The ideology of Britain as a unified state has been deeply embedded both in the official mindset of the political elite (O’Neill, 2004) and in popular political culture (Gartside and Hibbert, 1989). In Britain the largest and dominant entity is England, which has had a single national government since the Norman conquest of the eleventh century and currently holds more than 80 per cent of the population. Wales was annexed by England in 1536 by Henry VIII. Despite Henry VIII’s attempts also to impose English hegemony on Ireland, it remained largely Catholic though the infamous ‘plantation’ of Scots Protestants into Ulster (1609) led to the seizing of local Catholic Chieftains’ lands (Ó SiochrĂș and Ó Ciardha, 2012) and created a significant Protestant minority in the north. Then after the Protestant William of Orange had replaced the Stuart dynasty in England, he defeated Catholic James II at the battle of the Boyne in 1690. The thrones of Scotland and England were united in 1707, when James VI of Scotland also became James I of England.. The Acts of Union of 1800 produced a merged parliament of the United Kingdom of Great Britain and Ireland, with effect from 1 January 1801. The UK has a long history as a single national state but it ‘is not a unitary state’ (McLean and McMillan, 2005) precisely because it depends upon these two constitutional contracts of the Acts of Union of 1707 and 1800 (McLean, 2010). One other change should also be noted. The partition of Ireland in December 1921 followed the Anglo-Irish Treaty and created the Irish Free State. At the same time, the British union was extended to include Northern Ireland as part of United Kingdom (McLean and McMillan, 2005).
In recent years the British experience might be seen as following the international and European trends outlined above (Scott, 2012).
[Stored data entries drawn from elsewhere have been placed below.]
Sb7 -0.00907 0.00780 0.01498
Sb8 -0.01112 -0.01112 0.00978
Sb9 0.00784 0.00894 -0.01040
Tl1 0.01468 0.00583 0.00291
Tl2 -0.00485 0.00571 -0.00764

Sb5 moved by -0.00125 -0.00424 -0.01433; energy -122169.914509
Li1 -0.00124 0.00199 -0.00356
Li2 0.00975 0.02262 -0.01801
O1 0.00197 0.00092 -0.00918
O2 0.00331 -0.00300 -0.00865
O3 0.00462 0.02241 -0.00433
O4 -0.00364 -0.00387 -0.00572
O5 -0.00207 0.00071 -0.00564
O6 -0.00096 0.00079 0.00409
O7 0.00061 0.00032 0.00816
O8 0.00224 0.00097 0.00717
O9 -0.00177 0.00071 0.00232
O10 -0.00445 0.00427 0.00231
O11 -0.00911 0.01049 0.01767
O12 -0.00152 0.01971 -0.00615
O13 0.00931 -0.01646 -0.05171
O14 -0.03462 -0.01015 -0.09441
O15 -0.01230 -0.01730 -0.01337
O16 -0.02329 -0.02756 -0.15408
O17 0.00509 -0.01673 -0.04923
O18 -0.01295 -0.00815 0.00526
O19 -0.00878 0.00984 0.01499
O20 -0.00218 0.00508 0.00249
O21 -0.00326 -0.00121 0.00561
O22 -0.00063 0.00116 0.00876
O23 -0.00051 -0.00086 0.00772
O24 -0.02042 -0.01415 0.01181
O25 -0.00341 0.00065 -0.00257
O26 0.00017 -0.00126 -0.00012
O27 0.00059 0.00242 -0.02895
Rb1 -0.00459 -0.00473 -0.00753
Rb2 -0.00229 -0.00070 -0.00731
Rb3 -0.00764 0.00087 0.00555
Ag1 0.00197 -0.00447 0.00700
Ag2 -0.00610 0.01786 -0.01338
Sb1 -0.01021 -0.01247 0.01633
Sb2 0.00529 0.01236 -0.00886
Sb3 0.00986 -0.00568 -0.01735
Sb4 0.09214 -0.06880 -0.06244
Sb5 -0.05421 0.17792 0.50877
Sb6 0.08534 -0.08098 -0.05432
Sb7 0.00909 -0.00739 -0.01471
Sb8 0.00931 0.01112 -0.00911
Sb9 -0.00845 -0.00772 0.00902
Tl1 -0.01423 -0.00596 -0.00129
Tl2 0.00417 -0.00559 0.00695

Sb6 moved by 0.01500 0.00000 0.00000; energy -122169.915083
Li1 -0.00002 0.00076 -0.00114
Li2 -0.00024 -0.00020 -0.00204
O1 -0.01524 0.00183 0.00167
O2 -0.00239 -0.00128 0.01186
O3 0.08055 0.06586 -0.00914
O4 0.01182 -0.01896 -0.01008
O5 0.01313 -0.02165 -0.01079
O6 0.00977 0.00432 0.00174
O7 -0.00149 -0.00251 0.01016
O8 -0.01350 -0.00174 0.00212
O9 -0.00147 -0.00047 0.00183
O10 -0.00245 0.00160 0.00486
O11 -0.00361 0.00109 0.00193
O12 -0.00155 -0.00049 0.00125
O13 -0.00579 0.00471 0.00996
O14 0.00147 -0.00067 0.00205
O15 0.01149 0.00737 0.00188
O16 0.07516 -0.03871 0.00850
O17 0.04139 -0.00610 0.02044
O18 0.06973 0.06107 -0.01013
O19 0.04094 -0.00808 0.01306
O20 0.06945 -0.03978 0.00498
O21 -0.00519 -0.00472 0.01034
O22 0.00194 -0.00106 0.00093
O23 -0.00476 0.00476 0.01001
O24 -0.00288 -0.00052 0.00276
O25 -0.00247 0.00105 0.00196
O26 -0.00219 0.00110 0.00502
O27 -0.00229 -0.00219 0.00854
Rb1 -0.00185 -0.00023 -0.00121
Rb2 0.01028 0.00433 0.01006
Rb3 0.00074 0.00219 0.00334
Ag1 0.00579 -0.00988 0.00702
Ag2 0.00558 -0.01164 0.00893
Sb1 0.01206 0.04523 -0.01020
Sb2 0.00567 0.04471 -0.00883
Sb3 0.00951 0.00243 -0.01014
Sb4 0.00287 -0.00236 -0.00880
Sb5 -0.00751 -0.02930 -0.07723
Sb6 -0.45588 -0.02710 0.07242
Sb7 -0.00715 -0.02633 -0.07665
Sb8 0.00291 0.00018 -0.00839
Sb9 0.01194 0.00137 -0.00834
Tl1 0.04877 0.00242 0.01217
Tl2 -0.00304 -0.00243 0.00129

Sb6 moved by -0.01500 0.00000 0.00000; energy -122169.915046
Li1 0.00023 -0.00176 0.00090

From being a highly centralised state (Hazell, 2006c) it has moved to one in which different powers are devolved in various ways, so that the UK has been described as one of the most complex examples of ‘asymmetric autonomy’ (McGarry, 2012).
Decentralisation in the United Kingdom is usually referred to as ‘devolution’, though sometimes the term ‘federal’ is used in debate. At the formal institutional level, any devolution of political power ‘involves the dispersal of power from a superior to an inferior political authority’ [and] ‘the transfer to a subordinate elected body or geographical basis of functions at present exercised by Parliament’ (Bogdanor, 1979, p.2) as well as the creation of an elected body subordinate to Parliament. Devolution is therefore different from federalism (Kincaid, 2001; Elazar, 1979) in that it attempts to preserve the supremacy of Parliament intact (Bogdanor, 1979) rather than dividing power between parliament and various provincial bodies, each of which has sovereignty within the area of its responsibilities (Bealey, 1999). The British Government’s insistence that, at least technically, the devolved bodies are subordinate to the Westminster parliament is indicative of this (McLean and McMillan, 2005; Hazell, 2006b).
While it has been argued by some that the United Kingdom does possess some features of a federation (Bond, 2011), albeit apparently an asymmetric one (McGarry, 2012; Unlock Democracy, 2011; Peeters, 2007), it lacks others (Watts, 2006). Indeed, Watts (2006) argues that as yet it does not even meet the requirements necessary to be called a ‘quasi-federation’ (Weare, 1963). Yet federalism as an idea has been a consistent feature of constitutional debate in the British Isles (Kendle, 1997) though much of the focus historically was on Ireland or the far off reaches of the Empire (Kendle, 1997; Burgess, 1986). Joseph Chamberlain proposed federation early in the 1880s as a possible solution to the movement in Ireland for political independence. The Imperial Federation League was established in 1884 to promote the permanent unity of the Empire through some form of federation, but its proposed scheme for a Council of Empire comprised of the self governing colonies was rejected in 1893 by Gladstone, the British Prime Minister. An Imperial Parliament and a federal government were again proposed in 1910 by Lionel Curtis of the ‘Round Table’ Unit. However, by the end of the First World War this had been superseded by the movement from Empire to Commonwealth. The idea of national parliaments in Ireland, Wales and Scotland and regional assemblies in England, all within an Imperial Parliament, had been promoted by both Winston Churchill and Lloyd George in 1912 (Burgess, 2007), but the continuing struggle for Irish independence ended the movement for a federal structure in the UK. Federalism within Britain has never reappeared as a serious political proposal for an overall government structure, though its influence has remained. As Pinder suggests, ‘British understanding of the process of reforming institutions has been clouded by misunderstandings of the word federal’ (Pinder, 2001, p.166), which is viewed as an alien, European concept.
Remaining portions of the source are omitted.